The portal further says: "Many hardcore LeJ terrorists were given sanctuary in Afghanistan by the erstwhile Taliban regime. The Taliban leadership had consistently refused to hand over 21 wanted Pakistani terrorists to Islamabad, saying the fugitives, belonging to the SSP and the LeJ, were not on their soil. Pakistani authorities, however, repeatedly emphasised that these terrorists continued to live in the Afghan capital, Kabul before the US attacks in Afghanistan commenced. "

The birth of these militant groups in Pakistan has political aspects too. But the violence has been largely one-sided with Shia massacre and suicide bombing of their religious gatherings. Pakistani academic Hassan Abbas in his book "Pakistan's Drift into Extremism: Allah, the Army and America's War on Terror" in 2004 says that the 1979 Iranian revolution changed the character and magnitude of sectarian politics in Pakistan.

The zealous emissaries of the Iranian revolutionary regime started financing their outfit Tehrik-e-Nifaz-e-Fiqa-e-Jafria, a Shia group in Pakistan and providing scholarships for Pakistani students to study in Iranian religious seminaries.

To counter this, the then military dictator General Zia, says Hassan Abbas, "Through intelligence agencies selected Haq Nawaz Jhangvi and Saudi funds started pouring in." Then the Saudi-Iran sectarian rivalry was on peak in 90s when the Tehran regime propped up its Shia outfits in Pakistan and tit-for-tat series of attacks started. Iranian Council General in Lahore Sadeq Ganji was killed in Dec 1990 in retribution for Haq Nawaz Jhangvi's assassination in Feb 1990. Later Iranian diplomat Ghulam Raza was killed in 1997. There were several such attacks.
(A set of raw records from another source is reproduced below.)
Crystal	Symmetry	Case	Theory	Result
Nb2TaMo	Pmmm, orthorhombic	on the lattice of Nb2WMo	r²SCAN	DOS near E_F (about ±0.2 eV) 1.095 states/eV per atom; ⟨v_F⟩ 5.626 10⁵ m/s
Pt5SiP	P4/mmm, tetragonal	-	r²SCAN	DOS near E_F (about ±0.2 eV) 0.388 states/eV per atom
Y2ZrInO	P4/mmm, tetragonal	-	PBEsol	DOS near E_F (about ±0.2 eV) 0.645 states/eV per atom; G_Hill 51.55 GPa; Hill Young's modulus E_H 132.4 GPa; C11 166.6 GPa; C12 45.14 GPa; C13 74.59 GPa
SrIrAl4Si2	P4/mmm, tetragonal	-	r²SCAN+SOC	DOS near E_F (about ±0.2 eV) 0.210 states/eV per atom
Ta4W2Ti3	P-3m1	-	r²SCAN	DOS near E_F (about ±0.2 eV) 1.395 states/eV per atom
ZrPt2Se4Te2	P3m1, trigonal	-	TM	DOS near E_F (about ±0.2 eV) 0.229 states/eV per atom
CaMgZn2Ga	I-4m2, tetragonal	-	rVV10	DOS near E_F (about ±0.2 eV) 0.511 states/eV per atom
NiCuTe	F-43m, cubic	at 15 GPa	TM	DOS near E_F (about ±0.2 eV) 0.423 states/eV per atom; ⟨v_F⟩ 7.163 10⁵ m/s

| formula | symmetry | case | theory | result | observed |
|---|---|---|---|---|---|
| NaLiTa2O6 | R3 | - | GGA-PBEsol | lattice parameter a 5.345 Å; c lattice constant 13.74 Å | - |
| LaSn4 | Cmcm | - | MACE-MPA-0 (machine-learned potential) | volume 28.1 Å3/atom | - |
| γ-LiAlO2 | - | (001) slab, slab thickness = 4.7 Å | PBE+D3(BJ) | electron affinity χ 2.56 eV | - |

Following the ouster of Taliban, these sectarian terrorists fled back to Pakistan, where the Musharraf government banned and took a tough line against them. Then LeJ found new patrons and supporters in North Waziristan among Al-Qaeda operatives, who used the group to launch attacks against Pakistani military in Karachi and other cities. LeJ became one of the deadliest terror groups in Pakistan, implementing Al-Qaeda operations.

Tuesday's attacks in Kabul, claimed by LeJ-Al-alami, could not be carried out without some help from elements within the Taliban in Afghanistan, or the Haqqani network. But the question is whether this will lead to sustained sectarian violence.
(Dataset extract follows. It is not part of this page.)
Calculations on Ca3Ga4Ge4 (space group #12) with r2SCAN yield a real permittivity ε′ at 633 nm of 10 and an absorptive part ε_2 of the complex permittivity for 633 nm light of 20. Calculations on La3Ir2Pt2Si4 (space group #71) with r2SCAN (remark: metallic, and in good metals electrons carry most of the heat) yield a ratio of bulk to shear moduli (K/G) of 2.31, a longitudinal sound velocity of 4.72 km/s, a transverse elastic wave velocity v_t of 2.47 km/s, an average sound velocity of 2.76 km/s, a T_Debye of 304 K and a minimal lattice thermal conductivity (k_min) of 0.73 W/mK. Calculations on Cu2GaTeS2 (space group #9) with r2SCAN yield a single-crystal elastic constant C46 of -9.9 GPa. Calculations on KCuNpS3 (space group #63) with r2SCAN yield a VBM-referenced center of mass of the occupied Np 5f partial DOS of -0.77 eV, a per-atom electron population of the occupied S(3p) states of 4.7 and a VBM-referenced center of mass of the occupied S 3p partial DOS of -2.69 eV. With r2SCAN, we obtain for Sm3Ir2Si2 (space group Cmcm) an EFG tensor eigenvalue V_zz for Si of -2.70 ×10²¹ V/m² and an EFG asymmetry (Si) of 0.42. Calculations on Rb2CrCl4 (space group #139) with r²SCAN+U+rVV10 yield a mean atoms-in-molecules (AIM) charge on Rb of 0.87 e, a mean atoms-in-molecules (AIM) charge on Cr of 1.38 e and a mean atoms-in-molecules (AIM) charge on Cl of -0.78 e. Calculations on KAgYCl5 (space group #15) with r²SCAN+rVV10 yield a heat of formation of -2.1 eV/atom. Calculations on Ba6N3IBr2 (space group #164) with r²SCAN+rVV10 shifted to the HSE06 gap yield a calculated absorption onset relative to the band gap of 0.52 eV, a threshold energy for direct absorption of 10 per micrometer of 2.96 eV, an α at 589 nm (direct transitions only) of 0.18 per μm and a η_max of an ideal 0.5 μm thick solar cell (direct transitions only) of 12.8 %.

Unlike Pakistan where sectarian attacks have a history for decades, such incidents were unprecedented in Afghanistan. If targeted sectarian attacks increase, it might provoke retaliatory actions and the birth of Shia militant groups in Afghanistan. With the history of Iranian involvement behind creating such groups in Pakistan in the past, it will not be hard for them to grow such outfits in Afghanistan. But it will take time. . For immediate reaction, I don't think sectarian violence, even if it increases from groups such as LeJ or Taliban, will be tit-for-tat from both Shia and Sunni sides, because we have no such Shia sectarian militant outfit in Afghanistan.

However, there are other aspects to be concerned about. We have seen increasing Iranianisation of Shia religious festivities in Afghanistan during the last couple of years. According to my former journalist colleague and a university professor Ali Amiri, Ashura has been a cultural commemoration observed both by Shia and Sunnis of Afghanistan equally. But it is increasingly gaining a political colour with monopolization of pro-Iran clerics.

Amiri notes that the leading Iranian newspaper Kayhan supervised by their supreme leader reported the attack in Kabul as an "American revenge from Islamic awakening". Ali Akbar Walayeti, former foreign minister of Iran, heads a commission that supports regional religious outfits, and influential Afghan Shia cleric Sheikh Asif Mohsini, who runs a TV channel and grand Madrassah in Kabul, is reportedly member of that commission.

Afghan leaders have to make all efforts to stop the rise of sectarianism, which started in Pakistan with similar attacks causing an extreme religious polarisation and plaguing sectarian harmony for more than three decades now.